INFLUENCE, AND THE STRATEGIC ELEMENT IN OPPORTUNITY.

"And now, gentlemen, was this vast campaign fought without a general? If Trafalgar could not be won without the mind of a Nelson, or Waterloo without the mind of a Wellington, was there no one mind to lead these innumerable armies, on whose success depended the future of the whole human race? Did no one marshal them in that impregnable convex front, from the Euxine to the North Sea? No one guide them to the two great strategic centres of the Black Forest and Trieste? No one cause them, blind barbarians without maps or science, to follow those rules of war without which victory in a protracted struggle is impossible: and by the pressure of the Huns behind, force on their flagging myriads to an enterprise which their simplicity fancied at first beyond the powers of mortal men? Believe it who will; I cannot.

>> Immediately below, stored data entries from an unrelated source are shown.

amorphous Ga2O3, O atom (neighbours Ga at 1.86 Å (which has 4 O), Ga at 1.88 Å (4 O), Ga at 1.92 Å (2 O); 2.72 Å from the defect) at an O vacancy holding one H (charge 0; as H on metal; the missing O was bonded to 2 Ga; nearest metals Ga at 1.2 Å, Ga at 2.2 Å, Ga at 3.2 Å, Ga at 3.5 Å and Ga at 3.5 Å)
functional: r²SCAN
remark: a learned potential made the glass; this form is never the stable one in HSE06
s contribution to the local spin moment in the PAW sphere: 0.006 electrons
l = 1 projected spin population in the atom's PAW augmentation sphere: 0.022 electrons

low-density amorphous InGaZnO4 (5.53 g/cm³), Zn atom (neighbours O at 1.94, 1.99, 2.02 and 2.05 Å; nearest metal Ga at 3.07 Å; 3.26 Å from the defect) at an O vacancy (charge +1; the missing O was bonded to 2 In and 1 Ga; nearest metals In at 2.0 Å, Ga at 2.0 Å, In at 2.7 Å, Ga at 2.9 Å and Zn at 3.3 Å)
functional: HSE06 on r2SCAN geometries
remark: a learned potential made the glass; this form is never the stable one in HSE06
s contribution to the local spin moment in the PAW sphere: -0.001 electrons
l = 1 projected spin population in the atom's PAW augmentation sphere: -0.001 electrons
d-orbital spin population in the atom's PAW sphere: 0.001 electrons

amorphous In-Ga-Zn-O (In:Ga:Zn = 1:2:1), O atom (neighbours Zn at 2.06 Å (which has 4 O), Zn at 2.06 Å (4 O), In at 2.17 Å (5 O), In at 2.19 Å (5 O); 2.94 Å from the defect) at an O vacancy holding one H (charge 0; as H on metal; the missing O was bonded to 3 In and 1 Ga; nearest metals Ga at 2.2 Å, In at 2.4 Å, In at 2.5 Å, In at 2.6 Å and Zn at 3.1 Å)
functional: HSE06 on r2SCAN geometries
remark: a learned potential made the glass; it may ionize in a larger cell; this form is never the stable one in HSE06
s contribution to the local spin moment in the PAW sphere: 0.012 electrons
l = 1 projected spin population in the atom's PAW augmentation sphere: 0.076 electrons

amorphous In-Ga-O with In:Ga = 1:5, O atom (neighbours Ga at 1.84 Å (which has 4 O), Ga at 1.85 Å (4 O), Ga at 1.96 Å (5 O); H at 2.12 Å; 2.12 Å from the defect) at interstitial H (charge 0; as unbonded H; nearest metals Ga at 2.2 Å, Ga at 2.9 Å, Ga at 3.0 Å, Ga at 3.1 Å and Ga at 3.1 Å)
functional: r²SCAN
remark: a learned potential made the glass; this form is never the stable one in HSE06
s contribution to the local spin moment in the PAW sphere: 0.006 electrons
l = 1 projected spin population in the atom's PAW augmentation sphere: 0.078 electrons

amorphous In-Ga-Zn oxide (In:Ga:Zn = 2:1:1), In atom (neighbours O at 2.11, 2.15, 2.21, 2.21 and 2.22 Å; nearest metal Ga at 3.13 Å; 2.25 Å from the defect) at an O vacancy (charge +1; the missing O was bonded to 3 In and 1 Zn; nearest metals In at 2.0 Å, Zn at 2.1 Å, In at 2.3 Å, In at 2.3 Å and In at 3.7 Å)
functional: HSE06 on r2SCAN geometries
remark: a learned potential made the glass; it may ionize in a larger cell; this form is never the stable one in HSE06
s contribution to the local spin moment in the PAW sphere: 0.023 electrons
l = 1 projected spin population in the atom's PAW augmentation sphere: 0.016 electrons
d-orbital spin population in the atom's PAW sphere: 0.004 electrons

amorphous In-Ga-Zn-O (In:Ga:Zn = 1:1:2), Ga atom (neighbours O at 1.82, 1.86 and 1.86 Å; nearest metal Zn at 2.88 Å; 1.59 Å from the defect) with the most spin in its sphere at an O vacancy (charge +1; the missing O was bonded to 1 Ga and 3 Zn; nearest metals Ga at 1.6 Å, Zn at 2.0 Å, Zn at 2.1 Å, Zn at 2.3 Å and Zn at 3.3 Å)
functional: LAK on r2SCAN geometries
remark: a learned potential made the glass; this form is never the stable one in HSE06
s contribution to the local spin moment in the PAW sphere: 0.065 electrons
l = 1 projected spin population in the atom's PAW augmentation sphere: 0.091 electrons
d-orbital spin population in the atom's PAW sphere: 0.010 electrons

amorphous In-Ga-Zn oxide (In:Ga:Zn = 5:1:3), O atom (neighbours Ga at 1.85 Å (which has 4 O), Zn at 2.00 Å (4 O), In at 2.11 Å (6 O); 2.42 Å from the defect) at interstitial H (charge 0; as H on metal; nearest metals Zn at 1.7 Å, In at 2.2 Å, Zn at 2.6 Å, Ga at 3.0 Å and Ga at 3.2 Å)
functional: LAK on r2SCAN geometries
remark: a learned potential made the glass; the structure isn't a minimum in HSE06; this form is never the stable one in HSE06
s contribution to the local spin moment in the PAW sphere: 0.005 electrons
l = 1 projected spin population in the atom's PAW augmentation sphere: 0.113 electrons

amorphous In-Ga-Zn-O (In:Ga:Zn = 3:1:1), In atom (neighbours O at 2.02, 2.11, 2.13, 2.17 and 2.45 Å; nearest metal In at 3.24 Å; 4.25 Å from the defect) at an O vacancy (charge +1; the missing O was bonded to 2 In and 1 Ga; nearest metals Ga at 1.9 Å, In at 2.2 Å, In at 2.6 Å, In at 3.5 Å and In at 3.7 Å)
functional: r²SCAN
remark: a learned potential made the glass; it may ionize in a larger cell; this form is never the stable one in HSE06
s contribution to the local spin moment in the PAW sphere: 0.013 electrons
l = 1 projected spin population in the atom's PAW augmentation sphere: 0.004 electrons
d-orbital spin population in the atom's PAW sphere: 0.001 electrons

amorphous In-Ga-Zn-O (In:Ga:Zn = 1:1:4), Zn atom (neighbours O at 1.98, 2.02, 2.08 and 2.24 Å; nearest metal Zn at 2.96 Å; 1.9 Å from the defect) at an O vacancy (charge +1; the missing O was bonded to 3 Zn; nearest metals Zn at 1.9 Å, Zn at 1.9 Å, Zn at 2.5 Å, Zn at 3.0 Å and Zn at 3.0 Å)
functional: LAK on r2SCAN geometries
remark: a learned potential made the glass; it may ionize in a larger cell; this form is never the stable one in HSE06
s contribution to the local spin moment in the PAW sphere: 0.036 electrons
l = 1 projected spin population in the atom's PAW augmentation sphere: 0.030 electrons
d-orbital spin population in the atom's PAW sphere: 0.007 electrons

amorphous In-Ga-Zn oxide (In:Ga:Zn = 2:1:2), In atom (neighbours O at 2.08, 2.11, 2.12 and 2.18 Å; H at 2.04 Å; nearest metal Zn at 2.97 Å; 2.04 Å from the defect) at interstitial H (charge 0; as H on metal; nearest metals Zn at 1.7 Å, In at 2.0 Å, Zn at 3.1 Å, In at 3.2 Å and Ga at 3.3 Å)
functional: HSE06 on r2SCAN geometries
remark: a learned potential made the glass; the structure isn't a minimum in HSE06; this form is never the stable one in HSE06
s contribution to the local spin moment in the PAW sphere: -0.008 electrons
l = 1 projected spin population in the atom's PAW augmentation sphere: 0.006 electrons
d-orbital spin population in the atom's PAW sphere: 0.017 electrons

amorphous In-Zn oxide (In:Zn = 1:5), In atom (neighbours O at 2.13, 2.13, 2.14 and 2.24 Å; nearest metal Zn at 2.81 Å; 2.28 Å from the defect) with the most spin in its sphere at an O vacancy holding one H (charge 0; as H on metal; the missing O was bonded to 2 In and 1 Zn; nearest metals In at 2.3 Å, Zn at 2.5 Å, Zn at 2.6 Å, In at 2.7 Å and In at 2.8 Å)
functional: r²SCAN
remark: a learned potential made the glass; the structure isn't a minimum in HSE06; this form is never the stable one in HSE06
s contribution to the local spin moment in the PAW sphere: 0.078 electrons
l = 1 projected spin population in the atom's PAW augmentation sphere: 0.089 electrons
d-orbital spin population in the atom's PAW sphere: 0.009 electrons

amorphous In-Ga-Zn-O (In:Ga:Zn = 1:3:6), O atom (neighbours Ga at 1.90 Å (which has 3 O), Zn at 1.93 Å (4 O), Zn at 1.99 Å (4 O), Zn at 2.28 Å (5 O); 2.73 Å from the defect) at an O vacancy (charge +1; the missing O was bonded to 2 Ga and 1 Zn; nearest metals Ga at 1.8 Å, Zn at 2.2 Å, Ga at 2.3 Å, Zn at 3.1 Å and Ga at 3.1 Å)
functional: r²SCAN
remark: a learned potential made the glass; it may ionize in a larger cell; this form is never the stable one in HSE06
s contribution to the local spin moment in the PAW sphere: 0.008 electrons
l = 1 projected spin population in the atom's PAW augmentation sphere: 0.054 electrons

amorphous In-Zn-O with In:Zn = 1:2, In atom (neighbours O at 2.10, 2.10, 2.12, 2.13, 2.37 and 2.52 Å; nearest metal In at 3.05 Å; 4.2 Å from the defect) at an O vacancy (charge +1; the missing O was bonded to 2 In and 2 Zn; nearest metals In at 1.8 Å, Zn at 2.0 Å, In at 2.6 Å, Zn at 3.0 Å and Zn at 3.0 Å)
functional: r²SCAN
remark: a learned potential made the glass; this form is never the stable one in HSE06
s contribution to the local spin moment in the PAW sphere: 0.001 electrons
l = 1 projected spin population in the atom's PAW augmentation sphere: 0.000 electrons
d-orbital spin population in the atom's PAW sphere: 0.001 electrons

amorphous In-Ga-Zn-O (In:Ga:Zn = 5:1:6), In atom (neighbours O at 2.09, 2.12 and 2.13 Å; nearest metal Zn at 2.94 Å; 2.29 Å from the defect) with the most spin in its sphere at an O vacancy holding one H (charge 0; as H on metal; the missing O was bonded to 2 In and 2 Zn; nearest metals Zn at 1.9 Å, Zn at 2.1 Å, In at 2.1 Å, In at 2.3 Å and In at 3.7 Å)
functional: LAK on r2SCAN geometries
remark: a learned potential made the glass; this form is never the stable one in HSE06
s contribution to the local spin moment in the PAW sphere: 0.065 electrons
l = 1 projected spin population in the atom's PAW augmentation sphere: 0.066 electrons
d-orbital spin population in the atom's PAW sphere: 0.001 electrons

amorphous In-Ga-Zn-O (In:Ga:Zn = 1:3:2), O atom (neighbours Ga at 1.79 Å (which has 3 O), Ga at 1.99 Å (5 O), In at 2.14 Å (5 O); 2.1 Å from the defect) at an O vacancy (charge +1; the missing O was bonded to 2 Ga and 1 Zn; nearest metals Zn at 2.0 Å, Ga at 2.3 Å, Ga at 2.4 Å, Ga at 3.0 Å and In at 3.4 Å)
functional: LAK on r2SCAN geometries
remark: a learned potential made the glass; this form is never the stable one in HSE06
s contribution to the local spin moment in the PAW sphere: 0.008 electrons
l = 1 projected spin population in the atom's PAW augmentation sphere: 0.070 electrons

amorphous Ga-Zn-O with Ga:Zn = 1:5, Zn atom (neighbours O at 1.91, 1.98 and 2.05 Å; nearest metal Zn at 2.81 Å; 2.03 Å from the defect) with the most spin in its sphere at an O vacancy holding one H (charge 0; as H on metal; the missing O was bonded to 5 Zn; nearest metals Zn at 2.0 Å, Zn at 2.2 Å, Zn at 2.2 Å, Zn at 2.4 Å and Zn at 2.4 Å)
functional: r²SCAN
remark: a learned potential made the glass; it may ionize in a larger cell; this form is never the stable one in HSE06
s contribution to the local spin moment in the PAW sphere: 0.072 electrons
l = 1 projected spin population in the atom's PAW augmentation sphere: 0.055 electrons
d-orbital spin population in the atom's PAW sphere: 0.006 electrons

Simulation summary

PBE run on InGaSe3, 2D sheet, uniaxial strain εyy = +1%, y in-plane and ⊥ shortest lattice vector (remark: doubtful) finished: E_vac − E_VBM = 6.18 eV
LDA run on SnSSe, 2D sheet finished: E_vac − E_VBM = 6.19 eV
PBE0@PBE run on BiSbS3, sheet finished: E_vac − E_VBM = 7.02 eV
PBE0@PBE run on Sb3GaSe4Te2, sheet, +3% biaxial strain in its plane (remark: doubtful) finished: E_vac − E_VBM = 5.57 eV
PBEsol run on W2Mo2S5Se3, 2D sheet (remark: doubtful) finished: E_vac − E_VBM = 5.33 eV
HSE06@PBE run on MoSTe, 2D sheet, ε_biax = +2% in plane (remark: doubtful) finished: E_vac − E_VBM = 4.48 eV
PBE run on MoSSe, 2D sheet, ε_biax = -1% in plane (remark: doubtful) finished: E_vac − E_VBM = 5.34 eV
PBEsol run on SnSiSSe3, sheet, +2.4% biaxial strain in its plane (remark: doubtful) finished: E_vac − E_VBM = 5.89 eV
Calculated properties

| Crystal | Space group | experiment | Method | Remark | Highest phonon wavenumber at q = 0 (without LO–TO splitting) [cm-1] |
|---|---|---|---|---|---|
| MoBO3 | R-3c, No. 167 | - | r2SCAN+U | without LO-TO splitting | 1267 |
| BaCdTe2 | P3m1 | - | r2SCAN+rVV10 | without LO-TO splitting | 173 |
| HgZnSi2As3P | P1, No. 1 | - | r2SCANh | without LO-TO splitting | 464 |
| Na3CaFe2(PO4)3 | R-3c | - | r2SCAN+U | without LO-TO splitting | 1138 |
| Rb4Mn3ZrO2F10 | P4/mmm | - | PBEsol+U | without LO-TO splitting | 463 |
| KNa2AgAu2Se3 | C2/m, No. 12 | - | r2SCANh | without LO-TO splitting | 244 |
| MnVO3 | Cc, No. 9 | - | r2SCAN+U | without LO-TO splitting | 731 |
| InGeSiP | Pmc2_1, No. 26 | - | r2SCAN+rVV10 | without LO-TO splitting | 473 |
| Na2NiC4 | C2/m, No. 12 | - | HSE06 | without LO-TO splitting | 2035 |
| TiWO5 | P4/n, No. 85 | - | r2SCAN+U | without LO-TO splitting | 1029 |
| La2YTa3O12 | C2/c, No. 15 | - | r2SCAN | without LO-TO splitting | 809 |
| Ga4SbAs3 | P-43m, No. 215 | - | r2SCAN+rVV10 | without LO-TO splitting | 256 |
| CaTiO3 | Pna2_1, No. 33 | - | r2SCAN | without LO-TO splitting | 831 |
| ScAlN2 | Pna2_1, No. 33 | - | r2SCAN | without LO-TO splitting | 746 |
| Cs6Lu8O12(O2)3 | P-1 | - | r2SCAN | without LO-TO splitting | 886 |
| LiGdTi2O6 | Cmc2_1, No. 36 | - | r2SCAN | without LO-TO splitting | 831 |
| monoclinic tridymite (SiO2) | Cc, No. 9 | SiO2 (rutile (stishovite), P42/mnm): highest zone-centre phonon 967 cm⁻¹ (Raman scattering) | r2SCAN | without LO-TO splitting | 1265 |
| Li2ZnSeS | P3m1, No. 156 | - | r2SCAN | without LO-TO splitting | 414 |
| LiTiOF3 | Pc, No. 7 | - | r2SCANh | without LO-TO splitting | 898 |
| BaTiOF4 | C2 | - | r2SCANh | without LO-TO splitting | 761 |
| IrTa3O9 | P6_3, No. 173 | - | r2SCANh | without LO-TO splitting | 913 |
| FeMoO3 | R-3, No. 148 | - | r2SCAN+U | without LO-TO splitting | 652 |
| CsLuSnS4 | P-1, No. 2 | - | HSEsol | without LO-TO splitting | 312 |
| MgGa(CN2)2(OH) | P1, No. 1 | - | r2SCANh | without LO-TO splitting | 3851 |
| LiGaTiGeO6 | P1, No. 1 | - | r2SCAN | without LO-TO splitting | 759 |
| TlScZr3Ti4O16 | P1, No. 1 | - | r2SCANh | without LO-TO splitting | 800 |
| Na3(CN2)(N3) | Pm-3m, No. 221 | - | r2SCAN | without LO-TO splitting | 2107 |
| FeV3O8 | Amm2, No. 38 | - | r2SCAN+U | without LO-TO splitting | 857 |
| Nd2Zr3O9 | P-1, No. 2 | - | r2SCAN | without LO-TO splitting | 774 |
| Na3Li2Cu3Ti4O12 | P-1, No. 2 | - | r2SCAN+U | without LO-TO splitting | 747 |
| NaCaPbInSe4 | Imma, No. 74 | - | r2SCAN | without LO-TO splitting | 220 |
| Bi2CdTe4 | R-3m | - | r2SCAN+rVV10 | without LO-TO splitting | 146 |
Nd3ScO6 (R-3, no. 148) / Boltzmann equation in r²SCAN / share of the lattice thermal conductivity that is tunnelling between modes at 300 K by the Boltzmann equation in r2SCAN: 4.77 % / ratio of the best direction's lattice thermal conductivity to the worst's at 300 K by the Boltzmann equation in r2SCAN: 1.15 / lattice thermal conductivity in its worst direction at 300 K by the Boltzmann equation in r2SCAN: 7.59 W/(m K) / mean width of the phonons, as a share of their frequency, in r2SCAN at 300 K: 1.9 % / mean lattice thermal conductivity in r2SCAN at 300 K: 8.32 W/(m K)
CuGeAsTe (R3m) / Boltzmann equation in r²SCAN+rVV10 / share of the lattice thermal conductivity that is tunnelling between modes at 300 K by the Boltzmann equation in r2SCAN: 0.39 % / mean width of the phonons, as a share of their frequency, at 300 K by the Boltzmann equation in r2SCAN: 0.84 %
PBEsol predicts that Sn2CuAu2Co (Immm) (+1.5% uniaxial strain along [100]) (remark: not the ground state) has a lattice parameter along the a axis of 3.934 Å, a b lattice parameter of 4.155 Å, a c of 12.70 Å, a crystal density of 12.06 g cm⁻³, an average distance from each atom to its closest neighbor of 2.662 Å and a minimum first-shell coordination distance d_min of Sn of 2.724 Å. r2SCAN gives NiFe5 (P4/mmm) (-3% uniaxial strain along [001]) (remark: not the ground state) a lattice parameter along the a axis of 2.504 Å, a c of 11.18 Å, a crystal density of 8.007 g cm⁻³, an average distance from each atom to its closest neighbor of 2.493 Å, a minimum first-shell coordination distance d_min of Ni of 2.481 Å and a longest Ni–neighbour distance in the first coordination sphere of 2.504 Å. r2SCAN predicts that GaCuNb4 (I422) has a lattice parameter along the a axis of 6.239 Å, a c of 5.101 Å, a crystal density of 8.446 g cm⁻³ and an average distance from each atom to its closest neighbor of 2.640 Å. HSE06 gives Pt2SeS (Fmmm) (-1.5% uniaxial strain along [100]) a lattice parameter along the a axis of 7.081 Å, a b lattice parameter of 7.196 Å, a c of 12.52 Å, a crystal density of 10.44 g cm⁻³, an average distance from each atom to its closest neighbor of 2.358 Å and a minimum first-shell coordination distance d_min of S of 2.339 Å. r2SCAN gives Y2SbTe (R3m) a lattice parameter along the a axis of 4.291 Å, a c of 22.61 Å, a crystal density of 5.900 g cm⁻³ and an average distance from each atom to its closest neighbor of 3.063 Å. PBEsol gives SrLiP (Cmcm) a lattice parameter along the a axis of 4.346 Å, a b lattice parameter of 7.525 Å, a c of 7.913 Å, a crystal density of 3.222 g cm⁻³, an average distance from each atom to its closest neighbor of 2.737 Å and an average bond length from Sr to its 12 closest atoms of 3.195 Å. r2SCAN predicts that PdLa2Si3 (C2) has a lattice parameter along the a axis of 6.025 Å, a b lattice parameter of 14.48 Å, a c of 4.170 Å, a crystal density of 5.924 g cm⁻³, an average distance from each atom to its closest neighbor of 2.663 Å and an average bond length from Pd to its 3 closest atoms of 2.461 Å. r2SCAN predicts that rhombohedral perovskite CuLaO3 (+2.4% uniaxial strain along [11-20]) has a lattice parameter along the a axis of 5.453 Å, a crystal density of 7.208 g cm⁻³, an average distance from each atom to its closest neighbor of 2.051 Å, a minimum first-shell coordination distance d_min of La of 2.459 Å and an average transverse strain of -0.801 %. Experimentally, unstrained CuLaO3 (trigonal, R-3c) has a = 5.499, c = 13.217 Å. r2SCAN gives Si2CN4 (Aea2) a lattice parameter along the a axis of 5.468 Å, a b lattice parameter of 13.93 Å, a c of 4.850 Å, a crystal density of 2.234 g cm⁻³, an average distance from each atom to its closest neighbor of 1.490 Å and a minimum first-shell coordination distance d_min of Si of 1.690 Å. Measurements on Si2CN4 (Aea2) find a = 5.44, b = 13.58, c = 4.81 Å (powder, diffraction, on the paper's own axes). r2SCAN gives B-type scandium(III) oxide (+1.5% uniaxial strain along [001]) a lattice parameter along the a axis of 13.17 Å, a b lattice parameter of 3.188 Å, a c of 8.116 Å, a crystal density of 4.106 g cm⁻³, an average distance from each atom to its closest neighbor of 2.071 Å and a minimum first-shell coordination distance d_min of O of 2.034 Å. Experiment gives unstrained Sc2O3 (monoclinic, C2/m) a density of 4.163 g/cm³. r2SCAN gives AlB2-type calcium disilicide (P6/mmm) (at 5 GPa) a lattice parameter along the a axis of 3.979 Å, a c of 4.151 Å, a crystal density of 2.808 g cm⁻³, an average distance from each atom to its closest neighbor of 2.564 Å, a minimum first-shell coordination distance d_min of Si of 2.297 Å and a longest Si–neighbour distance in the first coordination sphere of 2.297 Å. Experimentally, CaSi2 (C12, R-3m) at ambient pressure has a density of 2.5 g/cm³. HSE06 predicts that CdLiPTe4 (I-4) has a lattice parameter along the a axis of 6.743 Å, a c of 10.57 Å, a crystal density of 4.565 g cm⁻³, an average distance from each atom to its closest neighbor of 2.554 Å, a minimum first-shell coordination distance d_min of Cd of 2.840 Å and a longest Cd–neighbour distance in the first coordination sphere of 2.840 Å. r2SCAN gives AuMgCsS2 (Cmme) a lattice parameter along the a axis of 6.409 Å, a b lattice parameter of 14.21 Å, a c of 6.021 Å, a crystal density of 5.068 g cm⁻³, an average distance from each atom to its closest neighbor of 2.604 Å and an average bond length from S to its 3 closest atoms of 2.432 Å. r2SCAN gives ZnMg5O6 (Amm2) a lattice parameter along the a axis of 4.203 Å, a b lattice parameter of 3.481 Å, a c of 18.06 Å, a crystal density of 3.555 g cm⁻³ and an average distance from each atom to its closest neighbor of 2.004 Å. r2SCAN predicts that Ag2GeTe2S (Cmc21) (at 2 GPa) has a lattice parameter along the a axis of 12.99 Å, a b lattice parameter of 7.320 Å, a c of 6.777 Å, a crystal density of 5.932 g cm⁻³, an average distance from each atom to its closest neighbor of 2.443 Å and a minimum first-shell coordination distance d_min of Ge of 2.299 Å. r2SCAN+rVV10 gives VSTe (P3m1) a lattice parameter along the a axis of 3.473 Å, a c of 12.96 Å, a crystal density of 5.165 g cm⁻³ and an average distance from each atom to its closest neighbor of 2.483 Å. r2SCAN gives MoWNb2 (P4/mmm) a lattice parameter along the a axis of 3.220 Å, a c of 6.461 Å, a crystal density of 11.54 g cm⁻³ and an average distance from each atom to its closest neighbor of 2.790 Å. r2SCAN predicts that zinc blende cadmium(II) oxide has a lattice parameter along the a axis of 5.072 Å, a crystal density of 6.537 g cm⁻³, an average distance from each atom to its closest neighbor of 2.196 Å and an average bond length from O to its 4 closest atoms of 2.196 Å. When CdO (halite, Fm-3m) is measured, the density is 8.27 g/cm³ (calculated from molar volume). r2SCAN gives Al3In3P5Sb (P3m1) a lattice parameter along the a axis of 4.083 Å, a c of 20.25 Å, a crystal density of 3.988 g cm⁻³ and an average distance from each atom to its closest neighbor of 2.468 Å. r2SCAN gives ZrSnNa2Se4 (P2/m) a lattice parameter along the a axis of 7.189 Å, a b lattice parameter of 4.031 Å, a c of 7.244 Å, a crystal density of 4.762 g cm⁻³, an average distance from each atom to its closest neighbor of 2.818 Å and a conventional unit cell angle β of 108.3 deg. HSE06 gives cadmium diarsenide (CdAs2) (I4122) (-3% biaxial strain in the (110) plane) a lattice parameter along the a axis of 8.017 Å, a c of 4.565 Å, a crystal density of 5.944 g cm⁻³, an average distance from each atom to its closest neighbor of 2.506 Å, a minimum first-shell coordination distance d_min of As of 2.418 Å and a longest As–neighbour distance in the first coordination sphere of 2.700 Å. In the lab, unstrained CdAs2 (tetragonal, I4122) shows a = 7.954, c = 4.678 Å (300 K) and a density of 5.8 g/cm³. r2SCAN+D3(BJ) predicts that Au4H4SeS3 (Cm) (-1.6% biaxial strain in the (100) plane) has a lattice parameter along the a axis of 12.13 Å, a b lattice parameter of 6.911 Å, a c of 6.106 Å, a crystal density of 7.233 g cm⁻³, an average distance from each atom to its closest neighbor of 1.695 Å and a minimum first-shell coordination distance d_min of Au of 2.308 Å. HSE06+D3 predicts that copper(I) dicyanamide (CuC2N3) (Cmcm) (+2% biaxial strain in the (010) plane) has a lattice parameter along the a axis of 3.649 Å, a b lattice parameter of 6.103 Å, a c of 15.94 Å, a crystal density of 2.425 g cm⁻³, an average distance from each atom to its closest neighbor of 1.291 Å and a minimum first-shell coordination distance d_min of Cu of 1.811 Å. Experiment gives CuC2N3 (Cmcm) a = 3.563, b = 6.111, c = 15.259 Å (293 K, powder X-ray diffraction, on the paper's own axes). r2SCAN+D3(BJ) gives Zr3S3SeTe2 (Cm) (-3% biaxial strain in the (001) plane) a lattice parameter along the a axis of 6.199 Å, a b lattice parameter of 10.73 Å, a c of 7.027 Å, a crystal density of 5.163 g cm⁻³, an average distance from each atom to its closest neighbor of 2.624 Å and a minimum first-shell coordination distance d_min of Zr of 2.520 Å.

First-principles data

With r²SCAN, we obtain for TiZrCN (#160) (in the unit cell of HfZrCN) a basal-plane resistivity due to electron-phonon scattering at 300 K of 30.52 μΩ-cm, a ρ_c (phonon-limited, 300 K) of 29.21 μΩ-cm, an e-ph coupling constant of 0.748 and a 300 K electron mean free path of 3.632 nm.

"But while I believe that not a stone or a handful of mud gravitates into its place without the will of God; that it was ordained, ages since, into what particular spot each grain of gold should be washed down from an Australian quartz reef, that a certain man might find it at a certain moment and crisis of his life—if I be superstitious enough (as thank God I am) to hold that Creed, shall I not believe that though this great war had no general upon earth, it may have had a general in Heaven; and that in spite of all their sins the hosts of our forefathers were the hosts of God?"—Charles Kingsley.